**How to complete this task:**
According to the mailing list message below, how large are some of the individual folders that need to be backed up?

Top of Text shown

[DRBD-user] Documentation download & another DRBD question

Jake Smith jsmith at argotec.com
Fri Feb 17 18:03:20 CET 2012

Note: "permalinks" may not be as permanent as we would like,
direct links of old sources may well be a few messages off.


----- Original Message -----
> From: "Brian O Mahony" <brian.omahony at curamsoftware.com>
> To: "Digimer" <linux at alteeve.com>
> Cc: drbd-user at lists.linbit.com
> Sent: Friday, February 17, 2012 11:42:46 AM
> Subject: Re: [DRBD-user] Documentation download & another DRBD question
> 
> (Apologies for top posting - working off a different laptop as I
> broke mine this morning, and outlook is a pain)
> 
> Jake/Maurits/Digimer, Thanks for the replies.
> 
> Jake/Digimer:
> > What it sounds like you need is LVM's snapshotting capability. DRBD
> > is designed to be a block-level replication tool, not a backup
> > tool per-se.
> We need to back up individual folders, some of which are 80+ GB. I
> don't think a snapshot allows me to do this?

Bottom of Text shown
Top of Given material

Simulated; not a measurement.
{"formula": "RbTi2Br9", "space_group": "P2/c", "property": "point defect", "of": {"defect": "Al on Ti's site"}, "method": {"name": "r²SCAN+rVV10 supercell at one k-point, searched from several starting structures in PBEsol, corrected for its size, and set against HSE06's band edges", "program": "VASP 6.6.1, with our DFT code for the band edges and the permittivity, and pydefect 0.10.1 for the correction", "known_error": "Twenty-four acceptors' levels were 0.26 eV from measured ones on average, and mostly too deep, and localised holes were up to 0.8 eV too deep; formation energies were 0.5 eV off for Schottky and Frenkel pairs, nearly all in halides, and a like calculation of neutral oxygen vacancies was 0.8 eV off."}, "notes": ["Charges from +1 to −1 were calculated, in a supercell of 48 atoms whose images lie 11.6 Å apart. There, at one mean-value k-point, away from Γ, VASP relaxed eight defect structures with PBEsol, and then, with r²SCAN+rVV10, the best at each charge that the defect held. A relaxation stops, often at its first step in the second functional, once it is predicted to gain under 4 meV more in the first or 8 meV in the second, and that gain is counted. One that runs out of steps may have up to 50 meV left. The size correction (after Kumagai and Oba) uses a static permittivity of 6.6 to 10.7 by axis.", "The remaining notes are on the crystal's structure and ground state.", "The gap of a halide in r²SCAN+rVV10 is typically 25 to 35% too narrow, by our tests."], "caution": "Some of these results are doubtful; see the notes after them.", "values": {"host_band_gap_eV": 2.69, "stable_charges": [0, -1], "further_charges_may_be_stable": true, "transition_levels": [{"charges": "0/-1", "above_valence_band_eV": 1.23, "below_conduction_band_eV": 1.46, "kind": "hole localised at the defect"}], "formation_energy_with_fermi_level_at_valence_band_top_eV": {"0": 1.66, "-1": 2.89}, "formation_energy_with_fermi_level_in_mid_gap_eV": 1.54, "growth_for_these_energies": {"chemical_potentials_from_elements_at_0_K_eV": {"Al": -2.38, "Ti": -2.96}, "in_equilibrium_with": ["the phases into which the crystal would decompose, in its place", "solid Rb₂TiBr₆ (structure by analogy)", "solid TiBr₄ (structure by analogy)", "solid TiBr₃ from the Materials Project", "solid RbAlBr₄ (structure by analogy)"]}, "unpaired_electrons": {"0": 1, "-1": 0}, "capture_of_a_carrier": {"charge_before": 0, "captures": "electron", "zero_phonon_line_eV": 1.46, "relaxation_energy_eV": 0.74, "mean_phonon_energy_meV": 21, "huang_rhys_factor": 34.2, "classical_barrier_to_nonradiative_capture_eV": 0.18, "emission_peak_if_radiative_eV": 0.73, "emission_width_at_300_K_eV": 0.47}}, "structure": {"cell": {"a": 9.571, "b": 6.518, "c": 12.564, "beta": 113.09}, "sites": [["Rb", "2e", 0, 0.0856, 0.25], ["Ti", "4g", 0.3233, 0.245, 0.6321], ["Br", "2f", 0.5, 0.4571, 0.25], ["Br", "4g", 0.1067, 0.3985, 0.6534], ["Br", "4g", 0.2036, 0.0782, 0.0553], ["Br", "4g", 0.2944, 0.4022, 0.4541], ["Br", "4g", 0.4112, 0.0904, 0.8443]], "relaxed_in": "r²SCAN+rVV10", "starting_structure": "a guess, made by putting other elements into another crystal's structure, and relaxing or resizing it with learned potentials"}, "ground_state": {"method": "r²SCAN+rVV10", "program": "our DFT code", "energy_above_hull_meV_per_atom": 5, "magnetic_order": "none"}, "notes_on_the_results": {"notes": ["Aligned by the mean electrostatic potential, HSE06's valence-band top lies 0.44 eV below r²SCAN+rVV10's, and its conduction-band bottom 0.43 eV above r²SCAN+rVV10's, whose gap is 1.82 eV with the supercell's settings. Unless it is said below, a deep level stays put while those edges move, so its depth changes by that edge's shift.", "At the level (0/−1) the hole is localised on a pair of Br that were 3.63 Å apart. Its energy is taken from the orbital that it empties, in the distorted cell with that orbital filled, since r²SCAN would spread it out, and moves with the valence-band top from r²SCAN to HSE06. It isn't known whether the defect can turn positive, since no starting structure put a second hole into the first one's distortion.", "At a charge of −1, it has 6 Br at 2.37 to 2.68 Å, where Ti had 6 Br at 2.38 to 2.66 Å. At a charge of 0 the defect has the localised hole. It is shared by two Br, which close from 3.63 to 3.07 Å and hold 49% and 42% of its orbital.", "By these energies the crystal can't form from Br₂ at 1000 K and 1 bar (−1.08 eV for Br), so, of the growths that its competing phases allow, the one that needs the least of that gas is taken, whether or not it is the best. These energies put the crystal 5 meV per atom above its competing phases of other formulas, which is within the functional's error, so it is taken as level with them, which narrows the chemical potentials' range or fixes them.", "At a charge of 0 the defect can capture an electron from the conduction-band bottom, which frees 1.46 eV. The atoms then move, by 5.0 amu^½ Å in mass-weighted distance, and give 0.74 eV to phonons, so the emission peaks at 0.73 eV. Of that relaxation, 0.14 eV is the correction for the cell's size, mostly for the ions' polarisation beyond it. The motion and its forces are only those within the cell. By the forces that set off that motion, the phonons' mean energy is 21 meV, and so the Huang–Rhys factor is 34. That makes the band 0.30 eV wide at half its height in the cold, and 0.47 eV at 300 K. The two states' parabolas cross 0.18 eV up, which is the classical barrier to capture without light. Any error in HSE06's gap passes into these energies. Stiff modes rule the phonons' mean energy, so the Huang–Rhys factor is a lower bound. The electron is taken from its band's edge, though by this method it first traps itself in this crystal, by 0.24 eV, which would lower the zero-phonon line by as much. In our tests in GaN, this method's emission peaks were 0.15 to 0.9 eV too low.", "By this method a hole also traps itself in the perfect crystal, by 0.25 eV, so no more than the rest of its depth binds it to the defect.", "Only the nearest neighbours are listed, so longer bonds may be left out. HSE06 often makes so wide a gap too narrow, by a few tenths of an eV or, in the widest, by over 2 eV, so levels may lie further from one edge or both than is given, and one just inside the true gap may be missed. The edges' error also passes into the formation energies of charged states, and of those with a shallow or localised carrier."]}, "run_times": {"this_property": ["Our DFT code, r²SCAN single point (24 atoms, 12 k-points): 10 s on 4 vCPUs (Intel Xeon).", "Our DFT code, r²SCAN single point (24 atoms, 60 k-points): 14 s on 16 vCPUs (Intel Xeon).", "Our DFT code, r²SCAN single point with band energies, 4 runs (24 atoms): from 10 s (45 k-points, bands at 4 k-points) to 16 s (12 k-points, bands at 55 k-points) on 16 vCPUs, summing to 54 s.", "Our DFT code, HSE06 single point with band energies (24 atoms, 12 k-points, bands at 3 k-points): 2.4 min on 32 vCPUs (Intel Xeon).", "Our DFT code, r²SCAN DFPT Γ-point phonons, permittivity and Born charges with their ground state (24 atoms, 24 k-points, further k-points of its own for the field's response): 94 s on 16 vCPUs (AMD EPYC).", "pydefect, finite-size charge corrections, 17 runs: 2 to 4 s each on 4 vCPUs, summing to 42 s.", "Its runs, timed or not, include those on the perfect crystal, and any on an element, but not those behind its hull of competing phases."]}}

Bottom of Given material

**Response to the task:**
80+ GB